■ Problem to solve: Repeat the stretch of entries below from the line with "tension 0.768 GPa" through the line with "Computed values". Include both ends and add nothing.
---
First-principles data

1. Zr$_{3}$GeCN (P$\bar{3}$m1, #164): r2SCAN mean Bader basin volume (Zr) 12.9 Å³, mean Bader basin volume (Ge) 23.9 Å³, mean Bader basin volume (C) 14.3 Å³, mean Bader basin volume (N) 12.9 Å³
2. barium lead chloride (Ba$_{5}$Pb$_{3}$Cl) (C2/m, #12): r2SCAN states at the Fermi level per eV per atom of its element (Ba 5d) 0.079, states at the Fermi level per eV per atom of its element (Pb 6s) 0.010, states at the Fermi level per eV per atom of its element (Pb 6p) 0.15, states at the Fermi level per eV per atom of its element (Cl 3p) 0.003
3. CsNa2CrO4 (I-42m): r²SCAN+U hole mass (in the ab plane) 5.7 m_e
4. intermetallic Fe$_{5}$Co$_{3}$ (R$\bar{3}$m, #166): r2SCAN bulk modulus 206 GPa
5. CaCr$_{2}$(P$_{2}$O$_{7}$)$_{2}$ (P1, #1): r²SCAN+U shifted to the HSE06 gap refractive index at long wavelengths 1.71, electronic permittivity 2.93, refractive index at 589 nm 1.73, birefringence at long wavelengths 0.029, birefringence at 589 nm 0.033, Abbe number 48
6. BaRhSnGe (P4/nmm): r2SCAN electrons per atom (filled shells, Sn 5p) 2.9, band centre from the Fermi level (filled shells, Sn 5p) -2.32 eV, electrons per atom (filled shells, Ge 4s) 1.6, band centre from the Fermi level (filled shells, Ge 4s) -8.83 eV, electrons per atom (filled shells, Ge 4p) 3.1, band centre from the Fermi level (filled shells, Ge 4p) -2.99 eV
7. intermetallic ScNi$_{4}$Ga$_{8}$ (I4/mmm, #139): r2SCAN mean interband ε2 from 800 to 2500 nm 37
8. V4SiC2 (Cmcm): r2SCAN interband ε2 (3 eV) 16, interband ε2 (5 eV) 11
9. Ti$_{8}$C$_{3}$O$_{3}$N (R$\bar{3}$m, #166): r2SCAN plasma frequency 3.22 eV, rms Fermi velocity 2.96 ×10⁵ m/s, resistivity times mean free path 15.2 ×10⁻¹⁶ Ω m², lowest plasma frequency 2.55 eV, highest plasma frequency 3.50 eV, resistivity times mean free path along best axis 13.0 ×10⁻¹⁶ Ω m²
10. scandium vanadium silicide (ScVSi) (P4/nmm, #129): r2SCAN mean interband ε2 from 800 to 2500 nm 24
11. intermetallic La$_{6}$FeIn$_{2}$ (I4/mmm, #139): r2SCAN bulk modulus 35 GPa
12. Zr$_{2}$GeSiSe$_{2}$ (P$\bar{4}$m2, #115): r2SCAN electrons per atom (filled shells, Si 3p) 2.8, electrons per atom (filled shells, Se 4p) 4.5, band centre from the Fermi level (filled shells, Se 4p) -4.21 eV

DFT results

| Compound | Symmetry | System | Functional | Remark | Total energy relative to the FM-initialised calculation [meV per Ni atom] |
|---|---|---|---|---|---|
| fcc nickel | - | without spin polarization | AM05 | doubtful: it includes the strain energy of another functional's geometry | 45.12 |
| monoclinic Ni<sub>6</sub>Pt | C2/m, no. 12 | without spin polarization | r2SCAN meta-GGA | doubtful: it includes the strain energy of another functional's geometry | 111.9 |
| monoclinic Ni<sub>3</sub>Pt | C2/m, no. 12 | without spin polarization | r2SCAN meta-GGA | doubtful: it includes the strain energy of another functional's geometry | 151.8 |
| cubic NiCdAg<sub>3</sub>Se<sub>4</sub> | P-43m, no. 215 | without spin polarization | DFT (PBEsol) | doubtful: it includes the strain energy of another functional's geometry | -15.42 |
| monoclinic Ni<sub>3</sub>Pd<sub>2</sub> | C2/m, no. 12 | without spin polarization | DFT (PBE) | - | 81.86 |
| cubic HgNiF<sub>3</sub> | Pm-3m, no. 221 | without spin polarization | BLYP+U | doubtful: it includes the strain energy of another functional's geometry | 2955 |
| hexagonal AlNiY<sub>3</sub>S<sub>7</sub> | P6<sub>3</sub>, no. 173 | without spin polarization | DFT (PBEsol) | doubtful: it includes the strain energy of another functional's geometry | 103.2 |
| Cs2Ni2Cl3I3 | Cm | no spin | DFT (PBEsol) | doubtful: it includes the strain energy of another functional's geometry | 405.2 |
| rhombohedral PtNi | R-3m, no. 166 | without spin polarization | DFT (PBEsol) | - | 50.38 |
| rhombohedral nickel carbonate (NiCO<sub>3</sub>) | R-3c, no. 167 | without spin polarization | r2SCAN+rVV10 | doubtful: it includes the strain energy of another functional's geometry | 1550 |
| monoclinic Ni<sub>2</sub>Pt | P2<sub>1</sub>/m, no. 11 | without spin polarization | WC | doubtful: it includes the strain energy of another functional's geometry | 46.78 |
| orthorhombic sodium nickel oxide (NaNiO<sub>2</sub>) | Cmcm, no. 63 | ferromagnetic (110) planes stacked antiferromagnetically | DFT-LDA | doubtful: it includes the strain energy of another functional's geometry | 19.54 |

{"compound": "tetragonal ordered Cs1.5Rb0.5Se", "space_group": "#122", "method": "DFT (r2SCAN)", "calculated band gap [eV]": 2.15}
{"compound": "Cu2UF6", "space_group": "P321", "method": "DFT (r2SCAN)", "remark": "doubtful: so small a gap may close between the k-points", "calculated band gap [eV]": 0.02}
{"compound": "rhombohedral BiSb3S3", "space_group": "#166", "system": "-1% biaxial strain in the (0001) plane", "method": "DFT (r2SCAN)", "density of states within about 0.4 eV of the Fermi level [states/eV per atom]": 0.085}
{"compound": "tetragonal NbVO5", "space_group": "#129", "system": "-1% uniaxial strain along [001]", "method": "hybrid DFT (HSE06)", "calculated smallest direct gap [eV]": 3.035}
{"compound": "hexagonal LaNiAl", "space_group": "#187", "method": "hybrid DFT (HSE06)", "remark": "doubtful: it includes the strain energy of another functional's geometry", "energy of formation [eV/atom]": -0.41}
{"compound": "triclinic C12H10P2Te2", "space_group": "#1", "system": "at 2 GPa", "method": "DFT (LDA)", "mean electron mass [m_e]": 2.20}
{"compound": "monoclinic BiSbSTe2", "space_group": "#8", "method": "LAK", "density of states within about 0.2 eV of the Fermi level [states/eV per atom]": 0.077}
{"compound": "CuCNS", "space_group": "P63mc", "system": "-4.5% uniaxial strain along [11-20], other dimensions held", "method": "DFT (PBEsol)", "mean electron mass [m_e]": 0.73}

We ran r2SCAN+rVV10 on BaAcPSe in R3m, rhombohedral and found that its convex hull distance ΔE_hull is 65 meV/atom, its cohesive energy is 5.08 eV atom⁻¹, its mass per unit volume is 5.85 g/cm³ and its formation energy per atom including spin-orbit coupling is -2.004 eV atom⁻¹. We ran DFT (r2SCAN) on BaVNiP2 in I-4m2, tetragonal and found that its bulk modulus is 78 GPa.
DFT results

* trigonal ReSSe (P-3m1, no. 164), (0001) plane strained biaxially by +1%: PBE+D3(BJ) density of states within about 0.2 eV of the Fermi level 0.601 states/eV per atom, energy relative to the unstrained cell 0.906 meV/atom, mean in-plane stress, positive in tension 0.768 GPa
* L12 ScIn<sub>3</sub>: PBEsol density of states within about 0.2 eV of the Fermi level 0.491 states/eV per atom
* rhombohedral InB<sub>4</sub>As<sub>5</sub> (R3m, no. 160): LDA (remark: doubtful) density of states within about 0.2 eV of the Fermi level 0.228 states/eV per atom
* SnSi2Ge3 (P3m1): PBE density of states within about 0.2 eV of the Fermi level 0.044 states/eV per atom
* rhombohedral RhCo (R-3m, no. 166), at a pressure of 8 GPa: r²SCAN density of states within about 0.2 eV of the Fermi level 1.028 states/eV per atom, mean Fermi velocity 4.211 10⁵ m/s, spin polarisation near the Fermi level -60.31 %, largest spin moment on one atom 2.086 μB
* FeRu (P4/mmm): PBE+D2 (remark: doubtful) density of states within about 0.2 eV of the Fermi level 1.334 states/eV per atom, mean Fermi velocity 4.478 10⁵ m/s
* ZrTi2 (P6/mmm): r²SCAN density of states within about 0.2 eV of the Fermi level 0.952 states/eV per atom, mean Fermi velocity 2.513 10⁵ m/s
* trigonal In<sub>3</sub>Te<sub>2</sub>S (P-3m1, no. 164), (0001) plane strained biaxially by +1.5%: RPBE+D3 density of states within about 0.2 eV of the Fermi level 0.451 states/eV per atom
* HfZrSn2Se8, sheet, -1.5% biaxial strain in its plane: LDA (VWN) (remark: doubtful) density of states within about 0.2 eV of the Fermi level 0.196 states/eV per atom
* orthorhombic Ni<sub>3</sub>In<sub>3</sub>Sb<sub>2</sub> (Pmm2, no. 25), in the Ag<sub>3</sub>In<sub>3</sub>Sb<sub>2</sub> lattice: PBEsol density of states within about 0.2 eV of the Fermi level 0.825 states/eV per atom
* LiNiGa2 (Fm-3m): LDA density of states within about 0.2 eV of the Fermi level 0.228 states/eV per atom, mean Fermi velocity 10.10 10⁵ m/s, shear modulus (Hill average) 53.82 GPa, Young's modulus (Hill average) 140.2 GPa, elastic constant C11 143.8 GPa, elastic constant C12 105.2 GPa
* hexagonal Cd<sub>3</sub>Y<sub>2</sub>In<sub>3</sub> (P-6m2, no. 187): PW91 density of states within about 0.2 eV of the Fermi level 0.555 states/eV per atom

Computed values

At the DFT-r2SCAN level, ordered W₀.₅Mo₀.₅Si₂ (I4₁/amd) shows a theoretical bandgap energy of 0.00 eV.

HSE06 hybrid DFT gives orthorhombic Ba$_{3}$Al$_{2}$P$_{4}$ in #62 a calculated direct band gap of 2.00 eV. r2SCAN+rVV10 gives cubic ordered CdTe$_{0.25}$S$_{0.75}$ in #215 a magnetization M of 0.00 μB per atom. r2SCAN meta-GGA predicts that orthorhombic PtGaSe in #29 has a shear modulus of elasticity of 22 GPa and a Young's modulus of elasticity of 62 GPa. r2SCAN+rVV10 gives the (111) surface of Hf2Zr2O in P4/mmm a surface energy σ of 2.12 J m-2. r2SCAN+rVV10 gives a (10$\bar{1}$0)-oriented surface of hexagonal Rb$_{3}$As (rubidium arsenide) in #194 an IP of 1.88 eV. r2SCAN meta-GGA gives interstitial He in cubic MnCo$_{10}$B$_{3}$ in #225 a binding energy E$_{b}$ of one inserted He atom of -2.02 eV, an excess volume of the cell with one added He atom over the pristine cell of 2.1 Å^3 and a net cell magnetic moment change ΔM for one added He atom of -2.17 Bohr magnetons. r2SCAN+rVV10 predicts that orthorhombic Ca$_{2}$Ga$_{3}$Ge in #25 has a shear modulus of elasticity of 45 GPa and a Young's modulus of elasticity of 106 GPa. r2SCAN meta-GGA predicts that tetragonal Ti$_{3}$Re$_{2}$Al in #123 has a calculated bandgap of 0.00 eV.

{"formula": "Sn₂Au₇Rb₄", "sg": "#166", "case": "-0.75% [0001] uniaxial strain", "xc": "r2SCAN", "density of states within about 0.4 eV of the Fermi energy [states/eV per atom]": 0.250, "E(ε) − E(0) [meV/atom]": 0.256, "tension-positive uniaxial stress [GPa]": -0.321}
{"formula": "SnHf₂O₆", "sg": "#71", "xc": "r2SCAN", "remark": "doubtful", "electron effective mass [m_0]": 0.72}
{"formula": "Be2Ta", "sg": "Fd-3m", "case": "at 6 GPa", "xc": "r2SCAN", "V/N [Å3/atom]": 11.1}
{"formula": "VCoSi", "sg": "F-43m", "xc": "PET-OMat-S (machine-learned potential)", "V/N [Å3/atom]": 13.3, "measured": "VCoSi (Pnma): volume 12.23 Å³/atom (293 K, diffraction)"}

First-principles data

formula; symmetry; case; method; result
Rh4Ir6NiRu; P-1; -; PBEsol; "density 17.61 g/cm^3; mean nearest-neighbour distance 2.643 angstrom; lattice parameter a 4.645 angstrom; cell parameter along the b axis 5.353 angstrom; c lattice constant 7.063 angstrom; mean distance d_avg of the 12 nearest atoms from the Ir site 2.682 angstrom"
BaCa2Ag3O6; C2/m, #12; -; r2SCAN; "density 6.043 g/cm^3; mean nearest-neighbour distance 2.200 angstrom; lattice parameter a 9.088 angstrom; cell parameter along the b axis 5.920 angstrom; c lattice constant 6.680 angstrom; cell angle beta (conventional cell) 103.0 deg"
LaTaO4; I4_1/a, #88; under 20 GPa pressure; HSE06; theoretical bandgap energy 6.06 eV
V2AuAl; I4/mmm, #139; -; PET-MAD-S 1.6 (machine-learned potential); "elastic stiffness constant C44 108.0 GPa; ν_VRH 0.298"
Pb2SSe; R-3m; -; PBEsol; mean atomic volume 27.0 Å3/atom
LaYAl2O6; Imm2, #44; -; SevenNet-0 (machine-learned potential); mean atomic volume 10.8 Å3/atom
Ti3Nb3Ge2Si; P-62m, #189; -; r2SCAN; "optical reflectance for 589 nm light 62.88 %; real refractive index (589 nm) 3.161; extinction coefficient at 589 nm 4.092; real refractive index (193 nm) 1.934; extinction coefficient at 193 nm 2.366"
rhombohedral perovskite LaCuO3; -; ε = -3% along [0001], all other strain components zero; r2SCAN; "optical reflectance for 589 nm light 43.83 %; real refractive index (589 nm) 1.217; extinction coefficient at 589 nm 1.937; real refractive index (193 nm) 2.281; extinction coefficient at 193 nm 1.056"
Simulation summary

With optB88-vdW, we obtain for La2IrIn8 [P4/mmm] (+3.6% biaxial strain in the (001) plane) an electronic density of states near the Fermi level (within about 0.4 eV) of 0.493 states/eV per atom, an E$_{strained}$ − E$_{unstrained}$ of 21.74 meV/atom and a mean in-plane normal stress in the tension-positive convention of 3.405 GPa.
With r2SCAN, we obtain for Ni$_{3}$Pt$_{5}$Ge$_{2}$Si$_{6}$ [Pm] (ε_[100] = +1.5%, uniaxial) an electronic density of states near the Fermi level (within about 0.4 eV) of 0.287 states/eV per atom.
Calculations on Co3PtSi8 [Cmmm] with r2SCAN yield an electronic density of states near the Fermi level (within about 0.4 eV) of 0.261 states/eV per atom.
With LDA, we obtain for In2AlB3N6 [P3m1] an electronic density of states near the Fermi level (within about 0.4 eV) of 0.368 states/eV per atom.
---
■ Result of the exercise:
* trigonal ReSSe (P-3m1, no. 164), (0001) plane strained biaxially by +1%: PBE+D3(BJ) density of states within about 0.2 eV of the Fermi level 0.601 states/eV per atom, energy relative to the unstrained cell 0.906 meV/atom, mean in-plane stress, positive in tension 0.768 GPa
* L12 ScIn<sub>3</sub>: PBEsol density of states within about 0.2 eV of the Fermi level 0.491 states/eV per atom
* rhombohedral InB<sub>4</sub>As<sub>5</sub> (R3m, no. 160): LDA (remark: doubtful) density of states within about 0.2 eV of the Fermi level 0.228 states/eV per atom
* SnSi2Ge3 (P3m1): PBE density of states within about 0.2 eV of the Fermi level 0.044 states/eV per atom
* rhombohedral RhCo (R-3m, no. 166), at a pressure of 8 GPa: r²SCAN density of states within about 0.2 eV of the Fermi level 1.028 states/eV per atom, mean Fermi velocity 4.211 10⁵ m/s, spin polarisation near the Fermi level -60.31 %, largest spin moment on one atom 2.086 μB
* FeRu (P4/mmm): PBE+D2 (remark: doubtful) density of states within about 0.2 eV of the Fermi level 1.334 states/eV per atom, mean Fermi velocity 4.478 10⁵ m/s
* ZrTi2 (P6/mmm): r²SCAN density of states within about 0.2 eV of the Fermi level 0.952 states/eV per atom, mean Fermi velocity 2.513 10⁵ m/s
* trigonal In<sub>3</sub>Te<sub>2</sub>S (P-3m1, no. 164), (0001) plane strained biaxially by +1.5%: RPBE+D3 density of states within about 0.2 eV of the Fermi level 0.451 states/eV per atom
* HfZrSn2Se8, sheet, -1.5% biaxial strain in its plane: LDA (VWN) (remark: doubtful) density of states within about 0.2 eV of the Fermi level 0.196 states/eV per atom
* orthorhombic Ni<sub>3</sub>In<sub>3</sub>Sb<sub>2</sub> (Pmm2, no. 25), in the Ag<sub>3</sub>In<sub>3</sub>Sb<sub>2</sub> lattice: PBEsol density of states within about 0.2 eV of the Fermi level 0.825 states/eV per atom
* LiNiGa2 (Fm-3m): LDA density of states within about 0.2 eV of the Fermi level 0.228 states/eV per atom, mean Fermi velocity 10.10 10⁵ m/s, shear modulus (Hill average) 53.82 GPa, Young's modulus (Hill average) 140.2 GPa, elastic constant C11 143.8 GPa, elastic constant C12 105.2 GPa
* hexagonal Cd<sub>3</sub>Y<sub>2</sub>In<sub>3</sub> (P-6m2, no. 187): PW91 density of states within about 0.2 eV of the Fermi level 0.555 states/eV per atom

Computed values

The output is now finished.